╭─ SELECTED EXCERPT

Customizing the Cloud Foundry Deployment Manifest for Azure

This topic describes how to customize the Cloud Foundry deployment manifest for Azure.

To create a Cloud Foundry manifest, you must perform the following steps:

  1. Prepare workspace environment, download cf-release and install spiff.
  2. Use the BOSH CLI to retrieve your BOSH Director UUID, which you use to customize your manifest stub.
  3. Create a manifest stub in YAML format.
  4. Use spiff to merge the manifest stub with Azure IaaS configuration and other configuration files in the cf-release repository to generate your deployment manifest.

Step 1: Preparation

  1. Prepare a work environment

    $ mkdir workspace
    $ cd workspace
    $ export WORK_DIR=$(pwd)
    
  2. Clone the cf-release GitHub repository. Use git clone to clone the latest Cloud Foundry configuration files onto your machine.

    $ git clone https://github.com/cloudfoundry/cf-release.git
    
  3. From the cf-release directory, run the update script to fetch all the submodules.

    $ ${WORK_DIR}/cf-release/scripts/update
    
  4. Install spiff, a command line tool for generating deployment manifests.

Step 2: Retrieve Your BOSH Director UUID

To perform these procedures, you must have installed the BOSH CLI.

╰─

* EXERCISE REQUIREMENTS:
Use the guide to customizing the Cloud Foundry deployment manifest for Azure to answer these questions.
(a) In what format is the manifest stub created?
(b) From which directory is the update script run to fetch all the submodules?
(c) What must be installed in order to perform the procedures in Step 2?

╭─ ENTRIES PROVIDED

Simulation summary

Crystal, Symmetry, System, Theory, Remark, Surface energy [J/m²]
Tl2MgNiAl14F48, "R3m, no. 160", (10-14) facet, r2SCAN, may be polar, 0.78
Computed values

fluorite-type In2Pt, Pd_In center, 1 in 16 by r2SCAN → lattice constant a 6.384 Å, ⟨d⟩ from the doped site to its 4 NNs 2.781 Å, atomic volume change ΔΩ/Ω0 -1.239 %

╰─

* WRITTEN REPLY:
(a) The manifest stub is created in YAML format.
(b) The update script is run from the cf-release directory.
(c) The BOSH CLI must be installed.